5. Angles in a Semi-Circle
•The angle at the circumference in a semi-circle is a right angle.
•Angle APB = 90°
Proof
•The angle on a straight line is 180°. So the angle VOY = 180°.
•The angle at the centre is double
the angle at the circumference.
• Angle VWY = 1/2 Angle VOY
• 1/2 x 180° = 90°
•Angle VWY = 90°
6. Tangents
•The angle between a tangent and a radius is 90°
Proof
• The angle between the tangent is 90°
• Angle BCO = Angle BAO = 90 °
• AO and OC are both radii of the circle.
• Length AO = Length OC
7. Tangents
•Tangents which meet at the same point are equal in length
Proof
•If you draw the line OB it creates two triangles OCB and OAB they share the length OB, the triangles are congruent because of the SAS rule
•Two of the sides are the same length: OB = OB and OC = OA
•One of the angles is equal in size: OCB = OAB
•Congruent triangles are identical.
•So length CB = AB.
8. Chords
•The perpendicular from the centre of a circle to a chord bisects the chord.
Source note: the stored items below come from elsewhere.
First-principles data

## Fe7 Sn4 [No. 187]
PBE results
density: 8.352 g/cm³
mean distance to the nearest neighbour: 2.527 Å
lattice constant a: 4.370 Å
lattice constant c: 10.41 Å
mean distance from the Sn site to its first shell of neighbours: 2.736 Å

## WPtS2Se2 [C2/m], at 2 GPa
r2SCAN+rVV10 results
volume: 19.6 Å³ per atom

## Al3 As1 In3 Sb5 [No. 156]
rev-vdW-DF2 results
formation energy: -0.14 eV per atom

## Hf2ZrC3 [P-3m1]
WC results
density of states within about 0.2 eV of the Fermi level: 0.144 states/eV per atom

## PtS2 [P-3m1]
GFN1-xTB (tight binding) results
volume: 16.2 Å³ per atom
experimental value: volume 18.26 Å³/atom (diffraction)

## H2 O6 Te1 Zr1 [No. 148]
PET-MAD-S 1.6 (machine-learned potential) results
volume: 9.2 Å³ per atom

## ordered W0.5Mo0.5N [No. 164], (0001)-plane biaxial strain: -1%
SevenNet-l3i5 (machine-learned potential) results
volume: 10.2 Å³ per atom

## ordered Co2Hf0.5Zr0.5Si2 [No. 12], uniaxial strain ∥ [100]: -1%
PBEsol results
lattice constant a: 10.17 Å
lattice constant b: 3.716 Å
lattice constant c: 7.417 Å
density: 7.840 g/cm³
mean distance to the nearest neighbour: 2.345 Å
shortest distance from Co to its first shell of neighbours: 2.216 Å

## Gadox (Gd2O2S)
PBEsol results
largest spin moment on one atom: 6.886 μB
experimental value: ordered moment 6.78 μB (powder, for Gd, 1.8 K, magnetisation plateau above 12 T)

## ordered WS1.5Se0.5 [No. 11]
PBE+rVV10L results
remark: doubtful: it includes the strain energy of another functional's geometry
formation energy: -0.80 eV per atom

## Al5 As6 Ga1 [No. 25], uniaxial strain ∥ [010]: +1%
LDA results
hole mass (harmonic mean over directions): 0.196 m_e

## Hf2 N3 Ti2 [No. 160]
MACE-MPA-0 (machine-learned potential) results
shear modulus (Hill average): 104.6 GPa
Young's modulus (Hill average): 271.8 GPa
elastic constant C11: 421.2 GPa
elastic constant C12: 133.7 GPa
elastic constant C13: 130.0 GPa
elastic constant C33: 401.2 GPa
Calculated properties

CdCe2Pt2 (P4/mbm), (201) surface plane, top layer a half layer of Cd, then Ce by r2SCAN meta-GGA => moment within spheres of topmost atoms (Ce) 1.06 μB
Cu2FO4P (C2/c), (001) surface plane, top layer a half layer of Cu, then OF, 2 O, Cu, O, P, P, O, Cu, 2 O, OF, 2 Cu and OF by r2SCAN meta-GGA => moment within spheres of topmost atoms (Cu) 0.64 μB
Ce3CI5 (P-1) by r2SCAN meta-GGA => nearest neighbours (C–C) 1.42 Å, nearest neighbours (Ce–C) 2.35 Å, nearest neighbours (Ce–I) 3.11 Å
skutterudite IrP3 (Im-3), Ge replacing P (Ge_P), growth conditions giving the lowest defect formation energy by r2SCAN with HSE06 band edges => formation energy with Fermi level in mid gap -0.21 eV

With PBEsol, we obtain for Al6PAs5 [P-4m2] (at 2 GPa) a mean atomic volume of 21.9 Å3/atom. Calculations on InGa6P4Sb3 [Cm] with HSE06 yield a mean atomic volume of 24.4 Å3/atom. In experiments on OsO4 (C2) at ambient pressure, the volume is 16.43 Å³/atom (diffraction). Calculations on osmium oxide (OsO4) [I-42m] (at 4 GPa) with SCAN+rVV10 yield a mean atomic volume of 13.0 Å3/atom. Calculations on beryllium mercury tin arsenide (BeHgSn2As4) [I-42m] with PBEsol yield a mean atomic volume of 24.7 Å3/atom. Measurements on Zn (P63/mmc) find a volume of 15.21 Å³/atom (diffraction). With r2SCAN, we obtain for Zn [C2/m] a mean atomic volume of 14.5 Å3/atom. With r2SCAN, we obtain for BeK2Rb2AsP [R3m] (-2% uniaxial strain along [11-20]) a mean atomic volume of 35.1 Å3/atom. With OFR2, we obtain for MgLi2SiTe4 [I-42m] a mean atomic volume of 29.4 Å3/atom. With PBEsol, we obtain for ordered Hf0.25Ti0.75N [Pmmm] a mean atomic volume of 9.9 Å3/atom. Calculations on the Pt-Zn compound PtZn3 [P6_3/mmc] with HSE06 yield a mean atomic volume of 14.3 Å3/atom. With r2SCAN, we obtain for La2CaSnO6 [R-3] a mean atomic volume of 14.5 Å3/atom. Calculations on AlBNP [P3m1] with r2SCAN yield a mean atomic volume of 11.4 Å3/atom. With r2SCAN+D3(BJ), we obtain for niobium tungsten oxide (NbWO4) [Pm] a mean atomic volume of 11.8 Å3/atom.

ordered MgSiAs1.5P0.5 (space group C2) was studied in HSE06 hybrid DFT, where its theoretical minimum vertical gap between the valence and conduction bands equals 1.83 eV. Within r2SCAN+rVV10, iridium diselenide (space group P-1) (spin-restricted) is found to have a theoretical band gap E_g of 0.22 eV. In the lab, IrSe2 (orthorhombic, Pnma) shows an optical gap of 1.0 eV (polycrystal, p-type, approximate value). Within r2SCAN meta-GGA, Ru3O4 (space group P2/m) is found to have a cell volume per atom of 11.0 Å³ per atom. NbNSe (space group R-3m) was studied in r2SCAN+rVV10, where its bulk modulus B_0 equals 64 GPa. Within r2SCAN meta-GGA, AlRh3O6 (space group R3) is found to have a cell volume per atom of 10.1 Å³ per atom. Within r2SCAN meta-GGA, TiMn2GeC (space group Cmcm) is found to have a cell volume per atom of 12.4 Å³ per atom. Within HSE06 hybrid DFT, AIS (space group Fd-3m) is found to have a theoretical band gap E_g of 0.79 eV. In experiments on AgInS2 (orthorhombic), the band gap is 1.98 eV (bulk value). Within r2SCAN meta-GGA, Nb15Al3Sn2 (space group P4_2/m) is found to have a formation energy from the elements of -0.23 eV per atom.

DFT results

Fe$_5$B$_6$ (Cmmm, no. 65), (101) facet / r²SCAN / vacuum work function 5.05 eV
V$_2$NiGa (Immm, no. 71), (112) facet / r²SCAN / surface energy γ 2.08 J/m2
iron carbide (P6$_3$22, no. 182), (10$\bar{1}$1) facet / r²SCAN / surface energy γ 2.09 J/m2
VFeCo4Ga2 (I41/amd) / r²SCAN / elastic shear modulus 108 GPa / elastic modulus 276 GPa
Computed values

HSE06 on r²SCAN geometries gives an In atom (with a share of the trapped electrons; neighbours O at 2.10, 2.25, 2.42 and 2.45 Å; nearest metal Ga at 2.66 Å; 3.48 Å from the defect) at interstitial H (charge -1; as a hydroxyl; nearest metals Ga at 2.4 Å, Zn at 2.5 Å, Zn at 2.9 Å, Zn at 2.9 Å and Ga at 3.1 Å) in a-InGaZnO4 (cooling rate 3 K/ps) (remark: such values missed their lab check, which had only other elements; a learned potential made the glass; metals trap two of the electrons, and in HSE06 such forms are almost never as stable as charge +1) a quadrupole coupling C_Q of ¹¹⁵In of -373 MHz and a field-gradient asymmetry η of 0.72.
B2NAs (P-4m2) (+1% biaxial strain in the (110) plane) was studied in DFT (PBEsol), where its strain energy equals 2.503 meV atom⁻¹ and its direction-averaged in-plane stress σip (positive for tension) equals 4.381 GPa.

crystal, space group, system, method, remark, result
BeZnHg3Te5, "P1, #1", -, HSE06, -, energy of mixing from BeZn4Te5 and BeHg4Te5 in the I-4 structure 2.613 meV/atom
RbAlF2Cl2, "P4/mmm, #123", -, HSE03, -, volume 19.3 Å³ per atom
Ru7Rh5, "P3m1, #156", "Fe incorporated on the Rh sublattice (site 4 of 5), 6.67% Fe doping", HSE06, -, largest spin moment on one atom 3.648 μB
Zr2Co3Al, "P63/mmc, #194", "(10-10) face, film thickness 8.7 Å", r2SCAN, -, work function 3.80 eV
Co2AgCu, "R3m, #160", -, HSE06, -, calculated band gap 0.00 eV
Pt3CuAl6, "P3m1, #156", "(11-20) face, film thickness 6.3 Å", HSE03, -, work function 4.65 eV
Ga-III, I4/mmm, "(110) surface, 10.0 Å film", r²SCAN+rVV10, doubtful, density of states within about 0.2 eV of the Fermi level 0.502 states/eV per atom
TiSiC2, "P-4m2, #115", -, DSH, -, calculated widest gap near the Fermi level 1.657 eV; calculated gap between filled and empty levels 1.657 eV
ordered Sn0.25Si0.25Ge0.5, "C222, #21", -, r2SCAN, -, lattice constant a 5.845 Å; lattice constant b 17.38 Å; lattice constant c 5.828 Å
γ-GaSe, R3m, "Ta substituting for Se (site 1 of 2), 12.5% Ta", PBEsol+SOC, "doubtful: the moment doesn't fit the electron count, so bands are partly filled on this k-mesh", "net spin moment of the cell 0.562 μB; largest spin moment on one atom 0.371 μB; largest orbital moment on one atom, in size 0.210 μB"
Tl2ZnSiTe4, "I-42m, #121", "(100) face, film thickness 8.3 Å", PET-OMat-S (machine-learned potential), -, surface energy 0.11 J/m²
MgCdSeTe, R3m, "(11-20) surface, 6.6 Å film", r2SCAN, -, electron affinity 3.37 eV
Y2C3N6, C2/m, -, r2SCAN, -, calculated widest gap near the Fermi level 2.780 eV; calculated gap between filled and empty levels 2.780 eV
RbKTeBr4I2, "Cm, #8", -, PBEsol, -, energy of mixing from K2TeBr4I2 and Rb2TeBr4I2 in the C2/m structure 1.027 meV/atom
α-WO3, "P4/nmm, #129", -, PET-OMAD-S (machine-learned potential), -, shear modulus (Hill average) 94.72 GPa; Young's modulus (Hill average) 240.3 GPa; elastic constant C11 332.7 GPa; elastic constant C12 194.9 GPa; elastic constant C13 92.60 GPa; elastic constant C33 213.9 GPa
La2Ir3NiP4, "P-4m2, #115", -, PBEsol, -, density of states within about 0.4 eV of the Fermi level 0.544 states/eV per atom
TiNi5Cu2, I4/mmm, "neutral Cu vacancy, 32-atom cell", HISS, -, density of states within about 0.4 eV of the Fermi level 0.343 states/eV per atom
TaWC2, "P-6m2, #187", "(11-20) face, film thickness 4.4 Å", r2SCAN, -, density of states within about 0.2 eV of the Fermi level 0.530 states/eV per atom
TiCu2, "Cmcm, #63", "(010) face, film thickness 4.5 Å", PBEsol+DMFT, -, largest lasting moment of a d shell in the paramagnet 0.262 μB; largest instantaneous moment of a d shell 1.713 μB
rhombohedral LaCuO3, -, "Y incorporated on the La sublattice, 1/8 substitution", r2SCAN, -, lattice constant a 5.482 Å; lattice constant c 13.10 Å; mean distance from the doped site to its 9 nearest neighbours 2.551 Å; change in volume per atom -0.701 %
Zr3Ni4Ge2Si2, "Immm, #71", -, PBEsol, -, bulk modulus 177 GPa
ZrCoGa2, "Cmcm, #63", "(001) face, film thickness 9.5 Å", r²SCAN+rVV10, -, density of states within about 0.2 eV of the Fermi level 0.463 states/eV per atom
Hf3S2Se2Te2, C2, "neutral Te-on-S antisite, 27-atom cell, from the pure elements", rev-vdW-DF2, -, defect formation energy 1.43 eV
YCuMoWO8, "P1, #1", -, HSE06, -, median energy of the optical transitions 6.758 eV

* A straight line joining two points on a circle is a chord.
9. Alternate Segment
•The angle between a tangent and a chord is equal to the angle in the alternate segment.
Proof
• Let Angle CDB = x
The angle between a tangent and the radius is 90°
• Angle BDO = 90 – x
• Triangle DOB is isosceles so:
• Angle DBO = Angle BDO = 90 – x
• Angles in a triangle at up to 180° so:
• Angle DOB = 180 – DBO – BDO
Angle DOB = 180 – (90 – x) – (90 – x) = 2x
•The angle at the centre is double the angle at the circumference
• Angle DAB = x therefore BDC = DAB
You finish reading all circle theorems in I/GCSE Mathematics.
Well done!